Category   Entrees - Maindishes
Sub Category   None
Servings   4
Preptime   7 hours 40 mins

Ingredients
1 1/4 lb boneless skinless chicken thighs, cut into 1-inch pieces
1 (.9oz) pkg roasted chicken gravy mix
1 cup fresh baby carrots, cut in half lengthwise
1 (4.5oz) jar Green Giant Sliced Mushrooms, drained
1 cup chicken broth
1/4 cup dry white wine or water
2 cups frozen southern-style cubed hash brown potatoes (from 32oz pkg.) thawed
1 cup frozen sweet peas, thawed
1/8 teaspoon pepper
 
4 Pillsbury Home Baked Classics Frozen Buttermilk Biscuits (from 25oz pkg.)
2 teaspons milk
1/2 teaspoon dried dill weed or thyme

Instructions
Place chicken in 3 1/2 to 4-quart slow cooker.
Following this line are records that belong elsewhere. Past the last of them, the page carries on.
VNi3 on top of diamond(111) was studied in r2SCAN with HSE06 band edges (remark: this method failed its lab check), where its Φ_Bn equals 4.45 eV and its Φ_Bp equals 0.85 eV.

lanthanum niobate (110) [C2/c] contacted by Ti2AlC(0001) [P63/mmc] was studied in r2SCAN+rVV10 with HSE06 band edges (remark: this method failed a lab check: a barrier's change between two metals on one substrate), where its Φ_Bn equals 0.48 eV and its Φ_Bp equals 4.79 eV.

Zr3GeO8(001) [I-42m] contacted by Ta3Al2C(100) [P4132] was studied in r2SCAN+rVV10 with HSE06 band edges (remark: this method failed a lab check: a barrier's change between two metals on one substrate), where its Φ_Bn equals 1.21 eV and its Φ_Bp equals 4.51 eV.

Within r2SCAN with hybrid band edges, gallium nitride covered by amorphous La0.7Si0.3O1.41N0.16 (remark: a learned potential made the glass; this method failed a lab check: barrier for electrons) is found to have a conduction band offset E_c(La0.7Si0.3O1.41N0.16) − E_c(GaN) of 1.976 eV.

Within r2SCAN with HSE06 band edges, lanthanum monosilicide on top of silicon(100), with interfacial Ca (remark: this method failed its lab check) is found to have a Φ_Bn of 0.22 eV and a Φ_Bp of 0.90 eV.

Within r2SCAN with HSE06 band edges, YGa on top of AlGaN2(10-10) (remark: this method failed its lab check) is found to have a Φ_Bn of 1.92 eV and a Φ_Bp of 2.27 eV.

hafnium monosilicide on top of H-terminated diamond(100) was studied in r2SCAN with HSE06 band edges (remark: this method failed its lab check), where its Φ_Bn equals 4.67 eV and its Φ_Bp equals 0.63 eV.

YAg on top of 6H-SiC(0001) was studied in r2SCAN with HSE06 band edges (remark: this method failed its lab check), where its Φ_Bn equals 0.99 eV and its Φ_Bp equals 1.92 eV.

Within r2SCAN+rVV10 with HSE06 band edges, the strontium molybdate (112)–gold(001) interface is found to have a Φ_Bn of 1.70 eV.

RuZn3 on top of 6H-SiC(000-1) was studied in r2SCAN with HSE06 band edges (remark: this method failed its lab check), where its Φ_Bn equals 0.83 eV and its Φ_Bp equals 2.08 eV.

the niobium pentoxide (111)–strontium(111) interface was studied in r2SCAN+rVV10 with HSE06 band edges, where its Φ_Bn equals 0.25 eV.

MoIr on top of 4H-SiC(0001) was studied in r2SCAN with HSE06 band edges (remark: this method failed its lab check), where its Φ_Bn equals 1.38 eV and its Φ_Bp equals 1.75 eV.

Within r2SCAN meta-GGA, C49-TiSi2(010)/Si0.5Ge0.5(001) contact with W replacing Ti at the interface (1.62 x 10^14 cm^-2) (remark: an idealized interface; this method failed its lab check) is found to have an electron barrier height of 0.35 eV and a Schottky barrier height for holes of 0.24 eV.

VCoSi on top of AlGaN2(0001) was studied in r2SCAN with HSE06 band edges (remark: this method failed its lab check), where its Φ_Bn equals 1.58 eV and its Φ_Bp equals 2.61 eV.

WSi2 on Si(001), with segregated Pt was studied in r2SCAN with HSE06 band edges (remark: this method failed its lab check), where its Φ_Bn equals 0.77 eV and its Φ_Bp equals 0.35 eV.

TiAl3 on ZnSe(001) was studied in r2SCAN with HSE06 band edges (remark: this method failed its lab check), where its Φ_Bn equals 0.84 eV and its Φ_Bp equals 1.45 eV.

Se_Ge at the NiGe(101)/Ge(111) interface (1.79 x 10^14 cm^-2) was studied in r2SCAN meta-GGA (remark: an idealized interface; this method failed its lab check), where its electron barrier height equals 0.16 eV and its Schottky barrier height for holes equals 0.20 eV.

P4/mmm FeNi(001) on P63/mmc MoTe2(0001) was studied in r2SCAN+rVV10 with HSE06 band edges (remark: this method failed a lab check: a barrier's change between two metals on one substrate), where its Φ_Bn equals 0.40 eV and its Φ_Bp equals 0.81 eV.

gadolinium disilicide on top of silicon(100), with interfacial Ge was studied in r2SCAN with HSE06 band edges (remark: this method failed its lab check; 4f levels left out), where its Φ_Bn equals 0.44 eV and its Φ_Bp equals 0.67 eV.

divanadium carbide on top of germanium(100) was studied in r2SCAN with HSE06 band edges (remark: this method failed its lab check), where its Φ_Bn equals 0.59 eV and its Φ_Bp equals 0.06 eV.

Within r2SCAN with HSE06 band edges, niobium-tin on top of H-terminated diamond(100) (remark: this method failed its lab check) is found to have a Φ_Bn of 4.89 eV and a Φ_Bp of 0.40 eV.

Within r2SCAN with HSE06 band edges, ScGa3 on top of aluminum antimonide (001) (remark: this method failed its lab check) is found to have a Φ_Bn of 1.16 eV and a Φ_Bp of 0.41 eV.

Within r2SCAN with HSE06 band edges, IrGe on GaAs(110) (remark: this method failed a lab check: a barrier's change between two contacts on one III–V crystal; this method failed a lab check: a barrier's change between two nitrides or other such compounds on Si or Ge) is found to have a Φ_Bn of 0.72 eV and a Φ_Bp of 0.51 eV.

Within r2SCAN with HSE06 band edges, Pb on AlP(001) (remark: this method failed a lab check: a barrier's change between two contacts on one III–V crystal; this method failed a lab check: a barrier's change between two nitrides or other such compounds on Si or Ge) is found to have a Φ_Bn of 1.01 eV and a Φ_Bp of 1.25 eV.

Se_(Ge,Si) at the CoSi2(001)/Si0.5Ge0.5(001) interface (1.62 x 10^14 cm^-2) was studied in r2SCAN meta-GGA (remark: a lone dopant may differ; an idealized interface; this method failed its lab check), where its electron barrier height equals 0.48 eV and its Schottky barrier height for holes equals 0.12 eV.

Within r2SCAN with HSE06 band edges, cadmium on top of cadmium sulfide (10-10) (remark: this method failed a lab check: a barrier's change between two contacts on one III–V crystal; this method failed a lab check: a barrier's change between two nitrides or other such compounds on Si or Ge) is found to have a Φ_Bn of 0.34 eV and a Φ_Bp of 1.82 eV.

the ruthenium dioxide (110)/1L-PdSe2 contact was studied in r2SCAN+rVV10 with HSE06 band edges (remark: this method failed a lab check: a barrier's change between two contacts, against spectra), where its Φ_Bn equals 1.264 eV and its Φ_Bp equals 0.981 eV.

Within r2SCAN+rVV10 with HSE06 band edges, ruthenium diarsenide (010) [Pnnm] contacted by trititanium aluminide (20-21) [P63/mmc] (remark: this method failed a lab check: a barrier's change between two metals on one substrate) is found to have a Φ_Bn of -0.02 eV and a Φ_Bp of 1.02 eV.

Sc5Sn3 on top of 6H-SiC(0001) was studied in r2SCAN with HSE06 band edges (remark: this method failed its lab check), where its Φ_Bn equals 0.93 eV and its Φ_Bp equals 1.98 eV.

Within r2SCAN+rVV10 with HSE06 band edges, NaTmS2(0001) [R-3m] contacted by Ru7B3(0001) [P63mc] (remark: this method failed a lab check: a barrier's change between two metals on one substrate; 4f levels left out) is found to have a Φ_Bn of 0.73 eV and a Φ_Bp of 2.43 eV.

P4/mmm TiAlN2(110) [rock salt (100)] on R-3m KDyS2(10-14) was studied in r2SCAN+rVV10 with HSE06 band edges (remark: this method failed a lab check: a barrier's change between two metals on one substrate; 4f levels left out), where its Φ_Bn equals 0.20 eV and its Φ_Bp equals 2.96 eV.

Within r2SCAN+rVV10 with HSE06 band edges, Cmcm Pd3S(001) on I4/mmm Sr3Ti2O7(001) (remark: this method failed a lab check: a barrier's change between two metals on one substrate) is found to have a Φ_Bn of 1.38 eV and a Φ_Bp of 2.08 eV.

Sprinkle with gravy mix; mix lighly to coat. Top with carrots and mishrooms. Pour broth and wine over top.
Cook; cook on low setting for 5 to 7 hours.
About 30 minutes before serving, add potatoes, peas and pepper to chicken mixture; stir gently to mix. Increase heat setting to high; cover and cook an additional 25 to 30 mins or until peas are tender. Meanwhile, heat over to 375F. Place frozen biscuits on ungreased cookie sheet. Brush tops with milk; sprinkle with dill weed. Bake as directed on package.
To serve, spoon chicken mixture into individual serving bowls. Top each with biscuit.